▸ REQUIREMENT
Restate word for word the lines in the listing below, starting at the line containing "measured: unstrained Bi6PbTe10" and ending at the line containing "remark: doubtful: the step", both included; leave out the rest.
--------------------------------------------------
Calculated properties

## triclinic Mo3W in P-1
EAM (force field) results
bulk modulus: 292 GPa

## cubic ZrSiO4 in F-43m, -1.5% biaxial strain in the (110) plane, other dimensions held
GW (G0W0@PBEsol) results
calculated band gap: 7.22 eV
measured: unstrained ZrSiO4 (body-centred tetragonal, I41/amd): band gap 6.5 eV (approximate)

## ScIn2AlO6 in R3, +2% uniaxial strain along [1-100]
DFT-PBEsol results
remark: doubtful: the differences between the cells may be largely numerical noise or rounding
electron effective mass: 0.32 m_e

## rhombohedral GaInY2O6 in R3
LAK results
calculated smallest direct gap: 3.690 eV

## monoclinic PdNiLi4As4 in C2/m, -1% biaxial strain in the (001) plane
DFT-PBEsol results
lattice constant a: 12.46 Å
lattice constant b: 5.311 Å
lattice constant c: 5.074 Å
density: 4.875 g/cm³
mean distance to the nearest neighbour: 2.505 Å
shortest distance from Ni to its first shell of neighbours: 2.364 Å

## VSn2S6 in P-3m1
DFT (LDA) results
magnetic moment: 0.11 μB/atom

## K4BiNbCl12 in R-3m
MACE-MPA-0 (machine-learned potential) results
formation energy: -1.64 eV/atom

## tetragonal AlPO4 in P-421m
DFT-PBEsol results
formation energy: -2.25 eV/atom
measured: AlPO4 (phase not stated): formation enthalpy -1733.8 kJ/mol, or -2.9949 eV/atom (single crystal, 298 K)

## rhombohedral Bi6PbTe10 in R-3m, -2.25% biaxial strain in the (0001) plane
PBE+D3(BJ) results
lattice constant a: 4.303 Å
lattice constant c: 104.3 Å
density: 8.153 g/cm³
mean distance to the nearest neighbour: 3.093 Å
shortest distance from Te to its first shell of neighbours: 3.045 Å
longest distance from Te to its first shell of neighbours: 3.225 Å
measured: unstrained Bi6PbTe10 (R-3m): a = 4.401, c = 102.538 Å (powder X-ray diffraction)

## trigonal GeSi3O8 in P312, P312 order with 50% unlike pairs
SevenNet-0+D3(BJ) (machine-learned potential) results
formation energy: -2.53 eV/atom

## cubic SrF2 in Fm-3m
DFT-r2SCAN results
volume: 16.2 Å³/atom
measured: volume 15.54 Å³/atom (diffraction)

## orthorhombic NbVSe4 in Cmmm, +2% biaxial strain in the (001) plane, other dimensions held
MS2 results
magnetic moment: 0.29 μB/atom

## monoclinic WGeSn in C2/m
DFT-r2SCAN results
mean distance from the Sn site to its 10 nearest neighbours: 2.913 Å

## M'-TaYO4 in P2/c, -2.25% biaxial strain in the (001) plane
DFT-PBEsol results
longest distance from Ta to its first shell of neighbours: 2.224 Å
strain normal to the (001) plane: 1.583 %

## orthorhombic Hg2CdS3 in Imm2
mBJ results
hole mass (harmonic mean over directions): 0.350 m_e

## hexagonal SnGe2 in P6/mmm
DFT (LDA) results
bulk modulus: 68 GPa

## AgBiO2 in C2/c
revPBE results
remark: doubtful: it includes the strain energy of another functional's geometry
formation energy: -0.61 eV/atom

## hexagonal AgCaAs in P63/mmc, on the lattice of CaAuAs
MACE-MPA-0 (machine-learned potential) results
remark: without LO-TO splitting
highest zone-center phonon: 192 cm-1

## monoclinic In3PAsSb in Cm, +2.25% biaxial strain in the (001) plane
r2SCAN+D3(BJ) results
energy relative to the unstrained cell: 8.235 meV/atom
mean in-plane stress, positive in tension: 1.986 GPa

## ZrTi2S6 in P-3m1, on the lattice of ZrSn2S6
DFT-HSE06 results
remark: doubtful: the step to a band edge, which was taken from another method's bands, may not hold here
calculated smallest direct gap: 1.185 eV

## anti-K2NiF4-type Ca4Sb2O
DFT-PBE results
remark: doubtful
mean electronic relative permittivity: 9.818
long-wavelength refractive index (mean over directions): 3.133

## Ta3Al2C3Si2 in R3m
DFT-PBEsol results
density of states within about 0.2 eV of the Fermi level: 0.231 states/eV per atom

## spinel Cr2CdS4 in Fd-3m, -0.5% biaxial strain in the (001) plane
DFT-PBE results
density: 4.193 g/cm³
mean distance to the nearest neighbour: 2.432 Å
shortest distance from Cr to its first shell of neighbours: 2.419 Å
longest distance from Cr to its first shell of neighbours: 2.425 Å
strain normal to the (001) plane: 0.605 %
measured: unstrained Cr2CdS4 (spinel, Fd-3m): density 4.23 g/cm³

## orthorhombic Pt2TaSc in Amm2
MACE-MPA-0 (machine-learned potential) results
formation energy: -0.87 eV/atom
--------------------------------------------------
▸ EXERCISE OUTPUT
measured: unstrained Bi6PbTe10 (R-3m): a = 4.401, c = 102.538 Å (powder X-ray diffraction)

## trigonal GeSi3O8 in P312, P312 order with 50% unlike pairs
SevenNet-0+D3(BJ) (machine-learned potential) results
formation energy: -2.53 eV/atom

## cubic SrF2 in Fm-3m
DFT-r2SCAN results
volume: 16.2 Å³/atom
measured: volume 15.54 Å³/atom (diffraction)

## orthorhombic NbVSe4 in Cmmm, +2% biaxial strain in the (001) plane, other dimensions held
MS2 results
magnetic moment: 0.29 μB/atom

## monoclinic WGeSn in C2/m
DFT-r2SCAN results
mean distance from the Sn site to its 10 nearest neighbours: 2.913 Å

## M'-TaYO4 in P2/c, -2.25% biaxial strain in the (001) plane
DFT-PBEsol results
longest distance from Ta to its first shell of neighbours: 2.224 Å
strain normal to the (001) plane: 1.583 %

## orthorhombic Hg2CdS3 in Imm2
mBJ results
hole mass (harmonic mean over directions): 0.350 m_e

## hexagonal SnGe2 in P6/mmm
DFT (LDA) results
bulk modulus: 68 GPa

## AgBiO2 in C2/c
revPBE results
remark: doubtful: it includes the strain energy of another functional's geometry
formation energy: -0.61 eV/atom

## hexagonal AgCaAs in P63/mmc, on the lattice of CaAuAs
MACE-MPA-0 (machine-learned potential) results
remark: without LO-TO splitting
highest zone-center phonon: 192 cm-1

## monoclinic In3PAsSb in Cm, +2.25% biaxial strain in the (001) plane
r2SCAN+D3(BJ) results
energy relative to the unstrained cell: 8.235 meV/atom
mean in-plane stress, positive in tension: 1.986 GPa

## ZrTi2S6 in P-3m1, on the lattice of ZrSn2S6
DFT-HSE06 results
remark: doubtful: the step to a band edge, which was taken from another method's bands, may not hold here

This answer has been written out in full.